Specifically, this government will examine options to ensure the independent evaluation of our aid program, providing parliamentarians and Canadians with an objective assessment of the results we achieve with our international assistance. […] This government will provide Canadians with reporting on a more frequent basis that is easier to understand, including report cards on our effectiveness in individual countries.
    Madam Minister, could you explain how the government intends to conduct an independent evaluation of Canadian international aid? What are the evaluation criteria, tools and methods that will be used to determine the effectiveness of Canadian assistance in recipient countries?

  (0925)  

    CIDA is already being assessed by external peers, including the OECD. That organization is currently assessing CIDA's performance. This is a periodic review that is done every five years and which was scheduled for 2007. We will also examine how other donor countries operate, in order to be accountable and better measure our performance.

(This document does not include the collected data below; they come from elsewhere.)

Si 4.002 2.592 18.762
O 0.247 0.717 18.878
O 2.509 2.005 18.975
Si 7.575 0.368 19.285
O 5.973 10.328 19.337
Si 9.987 10.532 19.264
Si 2.443 8.888 19.363
O 2.039 10.443 19.399
Si 1.703 0.782 19.606
O 8.951 -0.28 19.797
Si 5.504 8.821 19.767
O 7.447 5.806 19.935
O 1.277 7.859 19.968
O 3.898 8.729 20.004
O 7.385 1.721 20.138
O 10.162 6.147 20.128
Si 0.69 6.295 20.069
O 4.62 2.802 20.229
O -0.389 9.849 20.579
Si 8.793 5.483 20.769
O 8.918 3.86 20.862
O 1.413 0.891 21.206
O 6.179 8.443 21.171
Si 7.899 2.685 21.349
O 1.28 5.667 21.412
Si 5.121 2.611 21.753
O 6.54 3.385 21.904
Si 0.207 10.696 21.866
O 5.444 1.069 22.159
O 8.58 6.121 22.222
O 7.599 10.399 22.163
O 8.633 1.812 22.497
Si 6.594 9.196 22.528
O 10.517 0.048 22.802
O 3.977 3.115 22.758
O 1.268 9.905 22.799
Si 8.953 0.31 23.02
Si 1.321 5.784 23.04
O 5.312 9.815 23.281
Si 5.28 0.247 23.549
Si 7.735 6.592 23.502
O 2.365 6.934 23.454
O 7.334 8.142 23.451
O 1.842 4.37 23.574
O 6.409 5.68 23.67
O -0.091 6.127 23.723
O 3.714 0.238 23.857
Si 3.196 3.65 24.06
Si 2.045 10.36 24.165
O 8.595 -0.009 24.578
O 4.613 7.31 24.685
O 6.132 0.888 24.787
O 4.212 4.67 24.79
Si 5.311 5.85 24.837
O 8.65 6.531 24.808
Si 3.021 7.532 24.803
O 2.603 9.068 24.929
O 1.504 0.125 25.125
O 2.657 2.519 25.078
Si 10.138 6.046 25.099
O -0.047 2.153 25.206
O 8.28 2.359 25.341
O 9.994 4.462 25.449
Si 7.594 0.867 25.526
Si 1.425 1.645 25.69
Si 9.741 2.906 25.822
O 2.546 6.707 26.121
O -0.273 7.141 26.115
O 6.144 5.862 26.212
H 0.799 4.68 26.617

A periodic cell (C83H4N13O62Si122, charge +1), relaxed in r2SCAN:
284
Lattice="11.0972 0 0 -0.4268 11.089 0 -0.4669 -0.38 26.8402" pbc="T T T"
C 7.982 0.695 0.549
C 2.023 2.061 0.705
C 3.283 7.291 0.691
C 0.206 7.951 0.706
C 10.122 2.934 0.801
C 6.332 6.52 0.752
N 5.002 1.378 0.921
C 1.208 5.059 0.864
N 8.372 8.786 0.889
N 5.402 9.565 0.866
N 2.447 10.25 0.938
N 10.54 10.97 0.899
N 7.093 3.609 0.969
N 4.19 4.286 0.966
N 9.249 5.827 1.006
Si 9.725 1.131 1.316
Si 5.022 7.855 1.289
Si 1.992 8.553 1.337
Si 10.042 9.29 1.306
Si 7.1 10.004 1.262
Si 1.574 0.325 1.361
Si 6.677 1.903 1.353
Si 3.755 2.59 1.361
Si 0.759 3.332 1.426
Si 8.772 4.136 1.436
Si 5.839 4.777 1.434
Si 2.94 5.516 1.424
Si 8.045 7.077 1.405
Si 4.136 10.759 1.363
Si -0.161 6.251 1.48
C 1.576 0.38 3.25
C 9.68 1.133 3.218
C 6.708 1.857 3.243
C 4.99 7.774 3.202
C 1.991 8.498 3.232
C 10.122 9.24 3.216
C 7.126 10.028 3.189
C 4.14 10.734 3.25
C 3.71 2.592 3.257
C 0.743 3.334 3.292
C 8.829 4.089 3.301
C 5.853 4.83 3.3
C 2.88 5.565 3.292
C -0.122 6.287 3.325
C 7.976 7.056 3.279
Si 6.274 0.14 3.88
Si 3.285 0.871 3.892
Si 0.298 1.604 3.887
Si 8.405 2.353 3.892
Si 5.424 3.09 3.898
Si 2.451 3.829 3.913
Si 10.545 4.56 3.927
Si 7.554 5.329 3.924
Si 4.58 6.063 3.906
Si 1.59 6.787 3.911
Si 9.686 7.539 3.91
Si 6.697 8.297 3.863
Si 3.708 9.008 3.867
Si 0.72 9.74 3.876
Si 8.834 10.487 3.851
C 6.275 0.138 5.783
C 3.289 0.874 5.788
C 0.299 1.607 5.78
C 8.411 2.351 5.786
C 5.431 3.094 5.789
C 2.446 3.835 5.797
C 10.548 4.569 5.806
C 7.556 5.325 5.805
C 4.579 6.063 5.794
C 1.587 6.791 5.801
C 9.687 7.537 5.796
C 6.694 8.283 5.773
C 3.71 9.005 5.776
C 0.726 9.737 5.775
C 8.835 10.48 5.758
Si 1.581 0.371 6.399
Si 9.689 1.11 6.395
Si 6.706 1.86 6.415
Si 3.727 2.601 6.41
Si 0.735 3.335 6.409
Si 8.832 4.084 6.408
Si 5.851 4.824 6.421
Si 2.875 5.563 6.416
Si -0.128 6.304 6.412
Si 7.978 7.05 6.419
Si 4.994 7.784 6.418
Si 2.007 8.514 6.422
Si 10.117 9.258 6.412
Si 7.128 9.999 6.407
Si 4.141 10.73 6.412
C 1.585 0.366 8.282
C 9.691 1.106 8.277
C 6.707 1.864 8.308
C 3.733 2.605 8.292
C 0.737 3.338 8.293
C 8.828 4.09 8.283
C 5.848 4.823 8.313
C 2.878 5.564 8.298
C -0.132 6.31 8.292
C 7.981 7.046 8.315
C 4.993 7.779 8.313
C 2.006 8.513 8.324
C 10.12 9.261 8.309
C 7.128 9.996 8.304
C 4.14 10.729 8.312
Si -0.116 -0.104 8.935
Si 7.987 0.63 8.934
Si 4.998 1.368 8.938
Si 2.035 2.08 8.889
Si 10.094 2.84 8.869
Si 7.132 3.594 8.936
Si 4.145 4.328 8.948
Si 1.164 5.096 8.892
Si 9.268 5.807 8.933
Si 6.273 6.548 8.945
Si 8.413 8.774 8.941
Si 5.421 9.497 8.947
Si 3.289 7.281 8.957
Si 0.293 8.024 8.952
Si 2.431 10.237 8.954
C 10.088 2.838 10.722
C -0.107 -0.096 10.847
C 7.991 0.635 10.836
C 4.995 1.369 10.838
C 2.047 2.07 10.754
C 7.14 3.6 10.835
C 1.167 5.109 10.758
C 9.274 5.804 10.841
C 6.277 6.548 10.846
C 8.416 8.78 10.841
C 4.149 4.33 10.862
C 3.281 7.274 10.87
C 0.282 8.021 10.868
C 5.417 9.488 10.852
C 2.427 10.232 10.872
Si 0.735 3.336 11.156
Si 9.711 1.146 11.44
Si 6.702 1.875 11.444
Si 8.868 4.067 11.44
Si 7.991 7.05 11.443
Si 1.592 0.396 11.504
Si 3.707 2.601 11.464
Si 5.868 4.824 11.48
Si 2.848 5.543 11.491
Si -0.118 6.279 11.49
Si 4.989 7.756 11.495
Si 1.988 8.5 11.492
Si 10.119 9.282 11.481
Si 7.122 10.002 11.46
Si 4.144 10.731 11.465
C 0.74 3.329 12.883
C 9.73 1.173 13.343
C 6.689 1.887 13.318
C 8 7.059 13.317
C 3.692 2.613 13.38
C 8.906 4.056 13.368
C 5.907 4.835 13.403
C 2.83 5.506 13.438
C 4.972 7.728 13.425
C 1.972 8.493 13.388
C 10.112 9.311 13.402
C 7.115 10.012 13.354
C 4.143 10.719 13.362
C 1.595 0.417 13.507
C -0.123 6.256 13.46
Si 0.362 1.839 13.907
Si 8.412 2.363 13.929
Si 2.219 3.736 13.897
Si -0.367 4.381 13.905
Si 7.664 5.331 13.932
Si 3.693 8.994 13.934
Si 6.261 0.164 13.955
Si 3.338 0.891 14.018
Si 5.426 3.129 13.99
Si 9.677 7.582 13.964
Si 6.701 8.269 13.981
Si 8.808 10.559 13.954
Si 4.557 5.97 14.057
Si 1.577 6.739 14.078
Si 0.714 9.75 14.076
C 0.743 3.299 15.205
H 6.715 8.258 15.465
O 3.647 0.972 15.648
O 8.398 2.202 15.572
O 7.956 5.45 15.565
O 3.501 8.967 15.566
O 8.568 10.74 15.598
N 6.313 0.414 15.708
O 4.559 5.696 15.707
N 9.508 7.755 15.698
N 5.381 3.109 15.758
N 0.725 9.428 15.84
N 1.656 6.818 15.876
Si 7.938 0.765 16.198
Si 5.067 1.469 16.302
H 0.727 3.267 16.294
Si 2.144 8.471 16.288
Si 9.033 6.277 16.425
Si 5.019 4.5 16.721
O 10.412 5.415 16.702
Si -0.624 8.767 16.714
Si 0.65 6.256 17.158
O 6.152 5.184 17.696
O 7.956 0.897 17.78
O 3.942 3.959 17.849
O 0.003 7.647 17.765
O 2.553 8.481 17.831
O 4.92 1.53 17.924
O 8.373 6.629 17.864
O 9.739 9.649 17.862
Si 6.902 6.331 18.514
O 1.171 5.665 18.624
O 6.089 7.719 18.634
O 0.38 0.596 18.764
Si 4.032 2.614 18.767
O 2.547 2.03 19.015
H 9.651 6.652 19.137
Si 10.057 10.479 19.21
Si 7.683 0.422 19.285
O 6.109 10.358 19.336
Si 2.553 8.908 19.366
O 2.193 10.47 19.477
Si 1.768 0.761 19.59
Si 5.633 8.848 19.716
O 9.084 -0.154 19.812
O 4.043 8.744 19.939
O 7.376 5.805 19.976
O 10.037 6.315 19.991
Si 0.774 6.443 20.003
O 7.445 1.767 20.148
O 1.526 7.864 20.119
O 4.687 2.851 20.217
O -0.337 9.787 20.538
Si 8.686 5.495 20.839
O 8.946 3.911 20.918
O 6.306 8.425 21.117
O 1.365 0.892 21.166
Si 7.938 2.69 21.386
O 0.971 5.707 21.406
Si 5.151 2.63 21.747
Si 0.216 10.665 21.822
O 6.58 3.392 21.939
O 5.462 1.085 22.139
O 8.595 6.206 22.248
O 7.584 10.443 22.151
O 8.698 1.827 22.517
Si 6.605 9.213 22.488
O 3.989 3.12 22.735
O 10.523 -0.018 22.774
O 1.293 9.913 22.765
Si 8.98 0.305 23.021
Si 1.232 5.797 23.02
O 5.273 9.799 23.174
O 2.287 6.942 23.427
Si 5.281 0.232 23.509
O 1.83 4.378 23.452
Si 7.716 6.647 23.543
O 7.331 8.196 23.472
O 6.398 5.721 23.656
O 3.721 0.248 23.842
O -0.143 6.107 23.774
Si 3.167 3.669 24.006
Si 2.043 10.375 24.14
O 8.628 -0.017 24.579
O 4.565 7.32 24.616
O 4.176 4.694 24.743
O 6.149 0.823 24.758
Si 5.274 5.873 24.811
Si 2.974 7.536 24.77
O 8.615 6.553 24.85
O 2.577 9.075 24.909
O 2.612 2.559 25.037
O 1.501 0.145 25.094
Si 10.095 6.04 25.148
O -0.072 2.157 25.199
O 8.257 2.341 25.342
Si 7.599 0.837 25.522
O 9.937 4.454 25.466
Si 1.409 1.659 25.672
Si 9.714 2.893 25.828
O 2.536 6.714 26.104
O -0.293 7.139 26.137
O 6.095 5.891 26.191
H 0.784 4.685 26.613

We will also consider a number of scenarios. CIDA is already calling on external consultants, for such things as project or program assessment, and we will continue along those lines.

[English]

    Thank you, Madam Minister.
    We'll move to Madam St-Hilaire.

[Translation]

    Thank you, Madam Minister, for being with us this morning.
    You touched on an issue. In the budget, the Minister of Finance suggested that we better focus on donor countries. What criteria will be used to choose the countries we target?
    We will establish a number of criteria. We most certainly want to focus on democratic governance. We want to make sure that Canadian assistance achieves concrete results in such predetermined sectors as, for example, democratic governance and gender equality. We will look at how countries perform. We aim to be among the five largest donor countries.
    I would like us to look at the budget estimates. It is a bit tedious, but I do have specific questions. I hope someone will be able to assist me.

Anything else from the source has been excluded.